» Document passage
Training Varied Skill Levels

Originally posted Dec 2015

The following text is an edited version of a chapter in my book, "Developing an Efficient Training Committee.

There are so many coaches who are in situations in which they have skaters at various skill levels attending the same practice. It can be very difficult to provide a challenging and effective practice for all those skaters (especially when you have some skaters who aren't cleared for contact, skaters who are, and skaters who have been playing for years), but it's not impossible! I've got some ideas for you!  

Annual Scheduling

Being proactive with a curriculum can help you with training different skill levels. For example, I prefer to schedule new skater training at the end of the season when vets are burned out and ready for a break. This allows the training committee to put most of their focus into training new skaters. Ideally, all skaters have passed to scrimmage level by the time the vets return from break for the beginning of the new season. League practices are for general skills and the new season starts with basic game skills and progresses as the season goes on. Team practices are where team-specific skills take place, and training is determined by team coaches. The annual schedule looks like this:

  • Jan-Sept: League and team training and games scheduled
  • Oct-Dec: new skater training / Vets on break

One of the main reasons for separating new skater training is to dedicate a full focus on raising new skaters and to provide a learning environment in which they will thrive. They need an environment where they can feel safe to make mistakes, build confidence, and bond with their peers. If you can't provide this, it doesn't mean that you won't offer quality training to your new skaters. If you can, well, even better!

» Your assignment
Using the passage on training varied skill levels, answer the following:
1. In what month and year was it originally posted?
2. What does the annual schedule list for Oct-Dec?
3. According to the final paragraph, new skaters need an environment where they can feel safe to do what three things?

» Dataset records
Cu -6.083 -5.574 -6.603
Cu 6.072 1.223 -6.594
Cu 2.005 1.251 -6.583
Cd -4.19 -2.297 -6.539
Ge -0.01 -2.313 -6.547
Cu -2.117 1.199 -6.55
Se 0.008 -2.044 -4.151
Se 2.212 1.11 -4.201
Cu -2.078 -1.195 -3.304
Cd 0.023 2.389 -3.335

Cu in place of one Se atom (Cd6Cu13Ge6Se23, charge -2, atomic moments summing to 0.7 μB), loosely relaxed in r2SCAN+rVV10:
48
Lattice="0 6.8505 -6.5921 8.0634 0 -6.5921 -8.0634 -6.8505 -6.5921" pbc="T T T"
Se 0.039 -2.006 -17.504
Se 1.946 1.304 -17.425
Cu -1.959 -0.943 -16.76
Se -1.907 -1.098 -14.383
Se 1.878 -1.096 -14.344
Se 3.94 1.982 -14.119
Se 0.006 2.291 -13.959
Se -0.013 -4.5 -13.934
Cd -3.972 -2.336 -13.331
Cu -1.94 1.044 -13.301
Ge -0.04 -2.125 -13.171
Cu 1.884 0.998 -13.167
Cd 4.039 4.423 -13.199
Cu 0.013 -1.039 -11.09
Se -1.891 0.733 -10.912
Se -1.946 -5.486 -10.805
Se 1.964 0.755 -10.792
Se 5.937 1.074 -10.78
Se -3.948 -2.237 -10.647
Se 4.098 4.617 -10.579
Se 3.976 -2.34 -10.533
Cu -5.967 -0.989 -10.144
Cd 0.06 -3.452 -9.965
Ge -3.998 2.095 -9.987
Ge 3.95 2.203 -9.997
Ge -3.962 -4.558 -9.942
Cd -0.017 2.29 -9.911
Cu 2.071 5.681 -9.91
Cu -1.926 -1.407 -9.683
Cu 1.928 -1.432 -9.685
Se 4.033 2.004 -7.569
Se -3.985 -4.818 -7.548
Se 6.16 -1.058 -7.507
Se 1.897 5.834 -7.528
Se -1.908 -1.105 -7.353
Se 1.869 -1.068 -7.35
Se -0.046 2.276 -7.266
Ge 0.007 4.616 -6.686
Cu -6.07 -5.581 -6.618
Cd -4.191 -2.337 -6.596
Cu -2.106 1.193 -6.574
Cu 1.996 1.232 -6.579
Cu 6.076 1.207 -6.595
Ge -0.015 -2.327 -6.533
Se 2.21 1.094 -4.202
Se -0.009 -2.055 -4.147
Cu -2.095 -1.186 -3.316
Cd 0.028 2.393 -3.339

Cu in place of one Ge atom (Cd6Cu13Ge5Se24, charge -3), relaxed in r2SCAN+rVV10:
48
Lattice="0 6.8505 -6.5921 8.0634 0 -6.5921 -8.0634 -6.8505 -6.5921" pbc="T T T"
Se -0.001 -2.048 -17.434
Cu -2.015 -1.157 -16.511
Se -1.894 -1.122 -14.118
Se 1.909 -1.137 -14.117
Se 4.015 2.068 -14.148
Se -0.014 -4.599 -13.895
Se 0.005 2.252 -13.809
Cu 1.998 1.13 -13.259
Cd 3.842 4.58 -13.265
Cd -4.046 -2.398 -13.218
Ge 0.002 -2.27 -13.219
Cu -1.996 1.146 -13.249
Se 5.899 1.05 -10.862
Se -2.123 1.132 -10.86
Se 2.149 1.086 -10.861
Se -2.125 -5.743 -10.814
Se -0.006 -2.001 -10.845
Se -5.917 1.087 -10.797
Se -4.002 -2.27 -10.584
Se 4.058 -2.282 -10.602
Se 4.036 4.584 -10.584
Ge 4.036 2.252 -9.976
Ge -4.037 -4.597 -9.939
Cu -6.035 -1.174 -9.909
Cu -2.027 -1.072 -9.894
Cu 2.064 -1.142 -9.911
Ge -4.008 2.266 -9.939
Cd 0.032 2.509 -9.922
Cd 0.018 -4.454 -9.754
Cu 1.979 5.634 -9.847
Se -4.029 -4.85 -7.557
Se 1.793 -1.07 -7.573
Se 4.026 2.014 -7.58
Se -1.844 -1.087 -7.549
Se 6.147 -1.096 -7.479
Se 1.896 5.794 -7.478
Se 0.007 2.245 -7.247
Cd -3.901 -2.317 -6.676
Cu -2.038 1.105 -6.694
Ge -0.017 4.577 -6.654
Cu -6.067 -5.66 -6.58
Cu -0.022 -2.314 -6.644
Cu 2.008 1.073 -6.623
Cu 6.03 1.152 -6.614
Se 0.002 -1.974 -4.284
Se 2.174 1.015 -4.229
Cd 0.002 2.295 -3.371
Cu -1.979 -1.174 -3.29

Relaxed structures from a DFT study of interstitial F in InSb (F-43m)

They can include metastable forms and reference structures, such as a clean host or a free molecule. Learned potentials proposed many of the starting structures, and made any amorphous part.

A periodic cell (FIn27Sb27, charge -1), relaxed in r2SCAN+rVV10:
55
Lattice="9.7811 0 -9.7811 0 9.7811 -9.7811 9.7811 9.7811 0" pbc="T T T"
Sb 11.403 11.428 -17.919
Sb 14.687 14.657 -17.941
Sb 17.922 17.938 -17.916
In 9.783 6.539 -16.267
In 13.026 9.792 -16.271
In 13.221 16.142 -16.066
Sb 14.682 11.414 -14.682
Sb 17.945 14.66 -14.682
Sb 14.66 18.098 -14.658
Sb 11.386 8.184 -14.632
Sb 8.172 11.413 -14.632
Sb 11.282 14.696 -14.646
F 14.571 14.8 -14.56
In 13.177 13.241 -13.17
In 16.061 16.137 -13.215
In 9.783 3.292 -13.016
In 13.031 6.533 -13.025
In 16.273 9.795 -13.023
In 6.519 13.05 -13.029
In 9.759 9.775 -12.925
Sb 8.029 8.038 -11.524
Sb 11.491 11.485 -11.493
Sb 11.379 4.94 -11.376
Sb 14.634 8.187 -11.383
Sb 4.897 11.432 -11.37
Sb 17.923 11.426 -11.4
Sb 8.134 14.674 -11.367
Sb 11.403 17.947 -11.402
Sb 14.648 14.693 -11.271
In 9.772 0.009 -9.766
In 13.021 3.291 -9.779
In 16.271 6.542 -9.775
In 9.764 6.657 -9.765
In 6.565 9.736 -9.816
In 12.928 9.78 -9.758
In 9.81 12.987 -9.812
In 6.532 3.261 -9.733
In 3.222 6.559 -9.703
Sb 8.159 4.934 -8.156
Sb 8.166 11.382 -8.167
Sb 14.636 11.408 -8.169
Sb 4.892 8.187 -8.125
Sb 11.366 14.671 -8.136
Sb 11.52 8.043 -8.035
In 9.816 9.734 -6.563
In 6.541 0.072 -6.533
In 9.741 3.265 -6.525
In 6.505 6.517 -6.505
In 6.53 13.038 -6.522
In 13.029 13.046 -6.52
Sb 4.871 4.89 -4.876
Sb 8.123 8.187 -4.89
Sb 11.365 11.433 -4.899
In 3.224 0.087 -3.227
In 9.708 6.561 -3.219

A periodic cell (FIn27Sb27, charge +1), relaxed in r2SCAN+rVV10:
55
Lattice="9.7811 0 -9.7811 0 9.7811 -9.7811 9.7811 9.7811 0" pbc="T T T"
Sb 17.811 17.804 -17.885
Sb 14.653 14.653 -17.834
Sb 11.027 11.137 -17.572
In 19.529 16.265 -16.265
In 12.993 9.696 -16.123
Sb 8.317 11.346 -14.837
Sb 11.377 8.031 -14.564
Sb 14.65 11.396 -14.624
Sb 11.445 14.747 -14.564
Sb 17.881 14.661 -14.631
Sb 14.646 17.96 -14.62
In 6.695 13.011 -13.215
In 6.493 6.532 -13.006
In 16.265 9.735 -13.01
In 9.798 9.766 -13.004
In 13.045 13.028 -12.991
In 9.773 16.36 -12.954
Sb 5.049 11.401 -11.58
Sb 11.316 4.875 -11.406
Sb 14.639 8.107 -11.38
Sb 8.109 8.188 -11.397
Sb 11.41 11.403 -11.381
Sb 17.878 11.395 -11.397
Sb 8.145 14.64 -11.42
Sb 14.638 14.704 -11.374
Sb 11.391 17.991 -11.322
In 9.759 6.587 -9.77
In 13.033 9.762 -9.758
In 9.781 13.042 -9.77
In 16.258 13.027 -9.779
In 6.464 16.21 -9.784
In 3.225 6.529 -9.73
In 19.355 9.668 -9.744
In 6.502 9.823 -9.741

N 0.54 8.776 14.841
N 3.547 8.79 14.84
N 6.554 8.791 14.84
Ti 2.139 10.266 14.849
N 0.711 11.721 14.832
N 3.724 11.735 14.839
N 6.743 11.726 14.832
N 3.195 2.887 14.872
N 6.204 2.885 14.851
Ti 1.805 4.368 14.91
Ti 4.784 4.366 14.897
Ti 7.796 4.351 14.872
N 0.368 5.841 14.864
N 3.383 5.827 14.909
N 6.378 5.832 14.875
Ti -1.061 7.305 14.859
Ti 1.979 7.288 14.9
Ti 4.951 7.3 14.875
Ti -0.886 10.271 14.889
Ti 5.127 10.275 14.864
Ti -0.001 0.004 17.026
Ti 3.017 0.023 17.015
Ti 6.012 0.001 17.013
N 1.594 1.452 17.02
Ti 0.166 2.881 17.008
Ti 3.192 2.904 17.042
N 1.793 4.389 17.029
N 7.807 4.381 17.032
Ti 0.372 5.863 16.966
Ti 3.424 5.881 17.041
Ti 6.376 5.871 16.988
N -1.055 7.343 16.992
N 1.962 7.327 17.013
N 4.965 7.333 17.028
Ti 0.535 8.813 16.953
Ti 3.565 8.789 16.998
Ti 6.517 8.791 16.985
N -0.888 10.277 17
N 2.124 10.28 17.017
N 5.141 10.291 17.039
N 7.618 1.447 17.052
N 4.604 1.455 17.057
Ti 6.208 2.89 17.051
N 4.792 4.37 17.066

A periodic cell (Mo35N48Si73Ti48), relaxed in r2SCAN with the first 42 atoms held:
204
Lattice="9.0347 0 0 -2.2909 11.755 0 0 0 22.8702" pbc="T T T"
N 0.234 2.967 19.016
N 0.354 5.9 19.038
N 3.402 5.889 19.049
N 6.381 5.885 19.012
N 0.542 8.801 19.038
N 3.549 8.817 19.012
N 6.528 8.812 19.049
N 0.661 11.735 19.016
Ti 1.741 4.432 19.087
Ti 7.868 4.49 19.138
Ti 1.939 7.335 19.089
Ti -1.043 7.367 19.089
Ti 2.062 10.212 19.138
Ti -0.845 10.27 19.087
N 3.169 2.986 19.243
N 6.285 2.974 19.232
Ti 4.832 4.366 19.161
Ti 5.098 10.336 19.161
N -2.274 11.716 19.243
N 3.646 11.728 19.232
Ti 4.453 1.367 19.298
Ti 7.768 1.58 19.298
Ti 4.965 7.351 19.362
Ti 1.593 1.473 19.489
Mo 2.753 3.388 21.63
Mo -1.858 11.313 21.63
Si 2.808 0.728 21.701
Si 0.378 2.219 21.701
Mo 7.155 3.436 21.716
Si 0.463 4.779 21.66
Si 2.681 6.054 21.713
Si 7.207 6.079 21.724
Si 2.723 8.623 21.724
Si 7.25 8.648 21.713
Si 0.433 9.923 21.66
Mo 2.775 11.266 21.716
Si 7.232 0.849 21.844
Si 4.989 2.098 21.844
Si 4.942 4.861 21.774
Si 4.988 9.841 21.774
Mo 0.448 7.351 21.876
Mo 4.965 7.351 21.97
Si 1.563 0.204 1.061
Si 6.087 0.183 1.121
Mo 3.821 1.5 1.099
Mo 8.361 1.53 1.099
Si 1.587 2.825 1.06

» Exercise output
1. Dec 2015
2. New skater training / Vets on break
3. Make mistakes, build confidence, and bond with their peers